Techno-economic Feasibility of Net-Zero Emission Solutions for Metal Heating (THERMOS)
Dr Yukun Hu – University College London
Project Partners: WMG, Air Products, SWERIM
Grand Challenge area – Carbon Neutral Iron and Steelmaking
This feasibility project will demonstrate the potential to significantly improve the UK Steel Industry’s Carbon Footprint through direct changes and augmentation of systems and processes, and is highly aligned with GCRA 1 – Carbon Neutral Iron and Steelmaking. Specifically, THERMOS project will focus on the metal heating process and the proposed sustainable net-zero emission solutions (i.e. H2 fuelled metal heating processes and H2 use in reheat furnaces) are identified as complements to the existing SUSTAIN research activities.
This project will investigate if the UK could therefore introduce carbon-free heating for furnaces at all its rolling mills and thereby drastically reduce its already world-leading low carbon footprint from cradle to gate. Investing in the technological transition requires significant scientific consideration of challenges, prioritisation, risks and uncertainties. In THERMOS, to assess the techno-economic feasibility, a furnace ‘digital twin’ will be used to demonstrate the proposed net-zero emission solutions. The digital twin will be based on zonal modelling of radiative heat transfer, and analyses combustion behaviours (e.g. ignition and NOx formation) and scale formation with the aid of computational fluid dynamics and reaction kinetics models to provide new insights into the transition pathway of reheating furnaces that might be systemic weaknesses in a green steel economy.
Drop-tube Furnace to Investigate Novel Reductants for the Decarbonisation of Ironmaking
Dr Julian Steer – Cardiff University
Project Partners: Tata Steel
Grand Challenge area – Carbon Neutral Iron and Steelmaking
The aim of this project is to carry out collaborative research between Cardiff and Swansea Universities, with TATA Steel UK and N+P recycling, to test the feasibility of using a non-recyclable carbonaceous waste (Subcoal®) as a novel alternative reductant material for potential injection in a blast furnace.

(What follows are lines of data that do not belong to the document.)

Calculated properties

Compound  Space group  Functional  Volume-normalized absorption cross section of a small nanosphere in water (400–700 nm) [μm²/μm³]  Volume-normalized absorption cross section of a small nanosphere in water (700–1350 nm) [μm²/μm³]
Sr2RhCu2  Immm, #71  r2SCAN  23  5.2
Au3Sn2Ge  Cmc2_1, #36  r2SCAN  12  3.6
Cu2Au5Al  Pbam, #55  r2SCAN  25  1.7
YSn2Ge  P4/mmm  r2SCAN  11  2.6
SrW6S8  R-3  r2SCAN  5.9  2.4
Y3TaN4  Cmmm  r2SCAN  34  8.6
Y8AsTe3S3  R-3m, #166  r²SCAN+rVV10  27  9.5
Ag15In4Ga  P4/mmm, #123  r2SCAN  22  1.6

Subcoal®, is a non-recyclable paper and plastics product high in carbon, supplied by N&P Recycling as compressed pellets. Our aim is to compare the Subcoal reactivity (as a non-fossil fuel alternative) to coal-based reductants. If successful, this will reduce the reliance on mined coal; reduce the landfilling of non-recyclable paper and plastic; and demonstrate the potential to significantly improve the UK steel industry’s carbon emissions footprint as 50% of the Subcoal® carbon is derived from biomass.
This would be a novel route to ‘waste’ recycling and reuse which is not carried out in the UK and fits well with current moves towards a circular economy. It would benefit society, creating a new supply chain with new jobs, reducing raw material costs and CO2 emissions improving the sustainability of essential blast furnace ironmaking in the UK.